One of my favorite RPGs from the SNES era that is almost completely forgotten now is the Lufia series. The first game in that series, Lufia and the Fortress of Doom, is one of my favorite games from that era. It is a solid RPG that put a lot more emphasis on telling a good character-driven story than many other games of its time. However, one thing particularly good about the game is its opening sequence.
Lufia and the Fortress of Doom starts out with the player controlling a group of characters led by a red-haired warrior named Maxim who have just invaded the floating fortress that serves as the final stronghold of a group of all-powerful evil beings called Sinistrals. The four heroes are all at very high level, are equipped with very powerful weapons and armor (including the legendary sword Dual Blade that is central to the plot), and have a large arsenal of powerful magic. In other words, the game starts with what would otherwise be considered to be the final dungeon of a game, including a battle against the most powerful foes in the game, the Sinistrals themselves. However, after the heroes make great sacrifices in order defeat the Sinistrals, one hundred years pass, and the player is introduced to the real hero of the game: Maxim's descendant.

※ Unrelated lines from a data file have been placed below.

Simulation summary

- monoclinic BiSrO3, temperature: 900, bands: hse06, doping: 19: Boltzmann transport at a constant relaxation time (r2SCAN's bands fitted to HSE06's, with spin-orbit coupling) n-type Seebeck coefficient S (10¹⁹ cm⁻³, 900 K, CRTA) -367 μV/K, conductivity mass of electrons (n = 10¹⁹ cm⁻³, T = 900 K) 0.44 m_e, Nv*K* (n-type, 10¹⁹ cm⁻³, 900 K) 1.5, peak thermoelectric power factor (PF) for electrons at 900 K with a constant relaxation time of 10 fs 39.4 μW/(cm K²), doping-optimised n-type power factor along the most favourable axis at 900 K for a 10 fs scattering time 46.4 μW/(cm K²), n-type power factor anisotropy at 900 K (best-axis peak over worst-axis value at the same doping) 1.6
- SbSiTe3 in R3m, No. 160: r2SCAN+rVV10 calculated E_gap 0.00 eV; vs experiment: SbSiTe3 (R-3): band gap = 0.6 eV (powder, optical absorption edge)
- ordered InSb0.125As0.875 in F-43m, No. 216: HSE06 hybrid DFT (remark: without spin-orbit coupling) calculated E_gap 0.15 eV
- Tc2Si in Pnma, No. 62, start: r²SCAN: G0W0 from r2SCAN excited-electron lifetime at 2 eV from one-shot GW 4.6 fs, λ_IMFP of electrons at an energy of 2 eV (G0W0) 1.1 nm, inelastic lifetime τ of 2 eV holes in the G0W0 approximation 3.9 fs, hot-hole inelastic mean free path λh at 2 eV from one-shot GW 1.0 nm, λ_IMFP of electrons at an energy of 5 eV (G0W0) 0.8 nm
- HgSb2 in P-3m1, No. 164: r2SCAN+D4 crystal density 6.59 g/cm3, signed distance to the hull of all other phases (positive above) 101 meV atom⁻¹, density of states at the Fermi energy 0.05 per eV per atom
- CrScMgS4 in Imma, No. 74: HSE06 hybrid DFT calculated E_gap 2.52 eV
- HfSiAs in P4/nmm: r2SCAN+rVV10 crystal density 8.89 g/cm3, signed distance to the hull of all other phases (positive above) 5 meV atom⁻¹, cohesive energy of the solid 5.63 eV atom⁻¹, density of states at the Fermi energy 0.30 per eV per atom
- ordered Sn0.5Ge0.5Se in Pmc21, No. 26: vdW-DF-cx formation energy -0.34 eV atom⁻¹
- ordered MgTe0.8S0.2 in I-4m2, No. 119: r2SCAN+rVV10 volume 30.9 Å³/atom
- Cu2AlBSe4 in I-4: phonons at Γ and the response to a field (r2SCAN+rVV10) low-frequency dielectric constant used as input to AMSET 9.4, ħω_po 43 meV
- ordered Mg0.5Cd0.5S in P-4m2, No. 115: r2SCAN meta-GGA electronic part of the relative permittivity at the r²SCAN level 4.52
- MgAg2Au3 in Cmmm: r2SCAN meta-GGA net magnetic moment μ 0.00 Bohr magnetons per atom
- (100)-oriented SnY2Te4 surface in C2/m, No. 12: r2SCAN+rVV10 surface energy 0.22 J/m²
- RbSb in P212121, No. 19: derived from AMSET without the carriers' screening of phonons (r2SCAN's bands fitted to HSE06's, with spin-orbit coupling), and from the phonons' Boltzmann equation (r2SCAN) p-type zT_max at 600 K with κ_lat extrapolated from 300 K 0.774
- GaBiO3 in Pcca, No. 54, temperature: 300: HSE06 hybrid DFT lattice thermal conductivity along the c axis at 300 K (BTE, HSE06) 1.66 W m-1 K-1
- Ta2BaKO6 in Fm-3m, No. 225: r2SCAN meta-GGA volume 13.2 Å³/atom
- anti-ThCr2Si2-type BiEr2O2 in I4/mmm, No. 139: r2SCAN meta-GGA formation energy -3.00 eV atom⁻¹
- Al3ZnCa in I4mm, No. 107: r2SCAN meta-GGA r2SCAN resistivity of a square wire of width 8 nm at 300 K, including any spin-orbit correction 25.7 micro-ohm cm, τ_Drude (300 K, r2SCAN, SOC-corrected where applicable) 20.0 fs, phonon contribution to the electrical resistivity at 77 K (Ziman formula) 1.25 micro-ohm cm, unscreened plasma frequency (r2SCAN, spin-orbit corrected where applicable) 4.80 eV, temperature coefficient of the phonon-limited resistivity at 300 K (r2SCAN, with any spin-orbit correction) 0.386 % per K, ρ_max/ρ_min over directions (r2SCAN, SOC-corrected where applicable) 4.90
- FeCaNa3O4 in P-1, No. 2: r2SCAN+U formation energy -2.01 eV atom⁻¹
- VAl2O5 in Pnnm, No. 58: r2SCAN meta-GGA crystal density 3.34 g/cm3, signed distance to the hull of all other phases (positive above) 102 meV atom⁻¹, cohesive energy of the solid 6.20 eV atom⁻¹
- Zr4BN in Cmmm, No. 65, spin-orbit: if heavy: r2SCAN meta-GGA r2SCAN resistivity of a square wire of width 8 nm at 300 K, including any spin-orbit correction 38.4 micro-ohm cm
- AlZn2CuSe4 in I-42m, No. 121: r2SCANh calculated E_gap 2.19 eV
- GaAlSb2 in R3m: HSE06+D3 (remark: without LO-TO splitting) highest-frequency Γ mode without LO–TO splitting 341 1/cm
- GaZnAgSe3 in Cm, No. 8: r2SCAN+rVV10 crystal density 5.58 g/cm3, signed distance to the hull of all other phases (positive above) 21 meV atom⁻¹, cohesive energy of the solid 3.26 eV atom⁻¹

The idea of the hero of a game being the descendant of a great hero who saved the world from evil in some time long ago was hardly new when Lufia and the Fortress of Doom was made. After all, such a plot, the story of Erdrick/Loto and his descendant, was very important to the original Dragon Quest (actually, it is important to at least the first three Dragon Quest games), and has appeared in many other places (in Final Fantasy V there are even two different levels to the idea, and it is central to game plots as recently as the Jecht plot in Final Fantasy X). However, while that plot was far from new, the fact that Lufia both lets you play through the climactic final battle of the old heroes and keeps the two different time periods close together results in a game where the battle of the past actually feels relevant to the events of the game's present.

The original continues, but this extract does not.